For instance, in my study of Xinhua references to Vietnam and Overseas Chinese, I set up a series of searches on one month periods starting in January 1977 and ending in December 1979. I restricted the results to the Xinhua News Agency, so I wouldn't get "hits" from the New York Times, Associated Press, the Hong Kong Standard, etc. In the first field I typed "viet" (lowercase "v", as the results are not case-sensitive) as opposed to "Vietnam" because Xinhua's style guide spells the country "Viet Nam." I also made sure that "viet" wouldn't return results for articles that contained "Soviet", which was a common term in Xinhua articles at the time.

I then selected the operand "and" and in the second field, I typed "overseas Chinese." The way the LexisNexis engine works, the words typed in a single field will be interpreted as a single phrase, not separate words -- i.e., only stories that said "overseas Chinese" would be searched. Also, I could use the operand "not" to find all stories about Vietnam that do not mention overseas Chinese.

One other cool feature of LexisNexis is the ability to restrict each of the three search terms to a certain part of the story -- the headline, the lead paragraph, or the full body of the story. Anyone who regularly reads newspapers can appreciate the value of restricting a search to a word that appears in a headline versus anywhere in the body of an article. How many New York Times stories feature "corn" as a focus, versus a mere background detail? Restricting a search to a headline term would filter out those stories which only included "corn" as a background detail, as background details never appear in a headline.

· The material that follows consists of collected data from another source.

Calculated properties

* boron antimonide, two-dimensional (2D) nanosheet, in-plane ε$_{xx}$ = ε$_{yy}$ = +3.6%: DFT-r2SCAN E$_{vac}$ − E$_{CBM}$ 4.28 eV
* AsGa3N4 in P3m1: DFT-PBE volume 13.0 Å3/atom
* K3 Na1 O6 Te2 in No. 147, biaxial ε$_{∥}$ = -3.6%, (0001) plane: PBE+D3(BJ) conduction-band effective mass 1.15 m0
* Mo3 Ti1 in No. 223: DFT-PBE ΔE$_{f}$ 0.00 eV atom⁻¹
* NaMgPt4 in P-6: LAK electronic density of states near the Fermi level (within about 0.2 eV) 0.450 states/eV per atom
* gray tin (tin): DFT-PBE isotropic Poisson ratio (VRH) 0.265, hardness (Vickers, empirical estimate) 3.082 GPa, polycrystalline P-wave velocity 3.443 km s⁻¹, transverse wave speed c$_{T}$ in a polycrystalline solid 1.948 km s⁻¹, θ$_{D}$^el 194.2 K; vs experimental value: Debye temperature 210 K (gray, calorimetric, low-temperature limit); Sn (I41/amd): Poisson's ratio 0.33 (293 K, annealed), Knoop hardness 7.2 kgf/mm² (polycrystal, 25 g load), longitudinal speed of sound 3380 m/s (293 K), transverse speed of sound 1.67 km/s (293 K, isotropic solid)
* manganese telluride in No. 194, biaxial ε$_{∥}$ = +1.2%, (0001) plane: DFT (LDA) net spin moment 0.00 μB per atom
* TiSO5 in Pnma, at 4.5 GPa: DFT-PBEsol longest center-to-vertex distance in the Ti coordination polyhedron 2.054 angstrom, ΔV/V$_{0}$ -4.236 %
* C1 Nb2 Si1 in No. 59, external pressure of 8 GPa: PW91 computed bandgap energy 0.00 eV
* CdZnO2 in Pmc21: WC ΔE$_{f}$ -1.37 eV atom⁻¹
* Ga4PAs2Sb in Pmm2: GFN1-xTB (tight binding) incompressibility 59 GPa
* Al2 Ti1 in No. 65, biaxial ε$_{∥}$ = -1.2%, (001) plane: DFT-PBE longest center-to-vertex distance in the Ti coordination polyhedron 2.967 angstrom, out-of-plane strain ε$_{⊥}$ for the (001) orientation 0.862 %
* CFTS in No. 42, +1.5% [100] uniaxial strain: DFT (LDA) net spin moment 0.00 μB per atom
* RhIr5Al6 in P4/mmm: MACE-MPA-0 (machine-learned potential) c$_{44}$ 130.9 GPa, isotropic Poisson ratio (VRH) 0.311, polycrystalline P-wave velocity 5.657 km s⁻¹, transverse wave speed c$_{T}$ in a polycrystalline solid 2.963 km s⁻¹, θ$_{D}$^el 413.2 K
* NaLiB2F8 in Amm2, -0.5% biaxial strain in the (010) plane: DFT-PBEsol (remark: doubtful) hole eff. mass (directional harmonic avg.) 6.088 m0
* Sb1 Sc1 Se1 Te2, two-dimensional (2D) nanosheet, uniaxial strain of -1% parallel to the shortest primitive vector: DFT-HSE06 computed smallest direct gap 1.325 eV
* Al2 Zn1 in No. 140, external pressure of 9 GPa: PET-MAD-S 1.6 (machine-learned potential) volume 14.5 Å3/atom
* Fe7 Ni1 Pt8 in No. 65: DFT-PBE net spin moment 1.48 μB per atom
* Hf1 O8 Ti2 W1 in No. 6, -1.5% [100] uniaxial strain: DFT-PBEsol electronic density of states near the Fermi level (within about 0.4 eV) 0.474 states/eV per atom, elastic strain energy 1.089 meV atom⁻¹, tension-positive uniaxial stress -1.855 GPa
* Ti$_{5}$Al$_{2}$C$_{3}$ MAX phase: PET-MAD-S 1.6 (machine-learned potential) volume 13.2 Å3/atom
* cubic strontium hafnate in No. 221, external pressure of 5 GPa: HSEsol computed bandgap energy 5.26 eV; vs experimental value: SrHfO3 (cubic perovskite, Pm-3m) at ambient pressure: band gap 6.1 eV
* BN in Fmm2: DFT (LDA) computed bandgap energy 3.25 eV; vs experimental value: BN (hexagonal, P63/mmc): band gap 5.9 eV
* Pb1 S3 Se1 W1 in No. 156, in the unit cell of SnWS$_{3}$Se: rev-vdW-DF2 electronic density of states near the Fermi level (within about 0.2 eV) 0.344 states/eV per atom
* silica in No. 15, biaxial ε$_{∥}$ = -1.5%, (001) plane: non-SCC DFTB (tight binding) elastic strain energy 1.412 meV atom⁻¹, mean in-plane stress (negative in compression) -1.078 GPa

While this may sound like a great tool, it's far from perfect. My research centers around frequency counts, and LexisNexis is only of limited help in this respect. It can tell me how many stories with a certain term appear in a certain time period, but only if the number is less than 1,000 -- otherwise it returns an error message, forcing you to refine the search criteria, which usually means reducing the time period under study from, say, one month to one week, in order to stay below the 1,000 item limit. It also won't tell you the total number of stories printed by a given news source in a certain time period, which means you have to trick the engine into telling you this detail -- I used "item no" as a search term, as each article in the Xinhua archive starts with "Item No.:" in the slug. This allowed me to determine the total number of stories in a certain period, and, after manually pasting the data into an Excel spreadsheet, calculate the frequency of stories mentioning Vietnam and overseas Chinese (as well as other terms). But this was a more labor-intensive and potentially error-prone method, than if LexisNexis added this capability to the existing tool.

Additionally, LexisNexis does not allow you to determine which terms appear most often in a body of news articles over a certain period. Wouldn't it be great if I could call up all Xinhua stories that mention Vietnam in 1978, and then find out the five most frequently mentioned words within those results that are located in the lead paragraph and are longer than five letters, and their relative frequencies?

Such a search would be possible, if users were allowed to perform full SQL queries on the database. SQL stands for Structured Query Language, and is the language most databases understand .... in fact, it is almost certainly the language that the LexisNexis engine uses behind the scenes to return results using the Web browser interface. However, the browser interface is limited to the SQL methods that correspond to what i have described above .... more advanced queries, such as automatically calculating frequency counts, ordering results by size, or performing statistical methods on the results is not possible.

But what can I do? I can wait for LexisNexis to improve its browser-based search tool, or I could look elsewhere -- Factiva offers a similar service, but its Xinhua archive only goes back to 1989. Or I can attempt more tricks or work-arounds to get the results that will help me with my research.

In any case, I should be thankful that I have access to the existing tool, via the Harvard Libraries agreement with LexisNexis, which allows students to access the engine via a dial-up Web connection. Ten years ago, such a tool was probably not available, unless you were at an on-campus connection.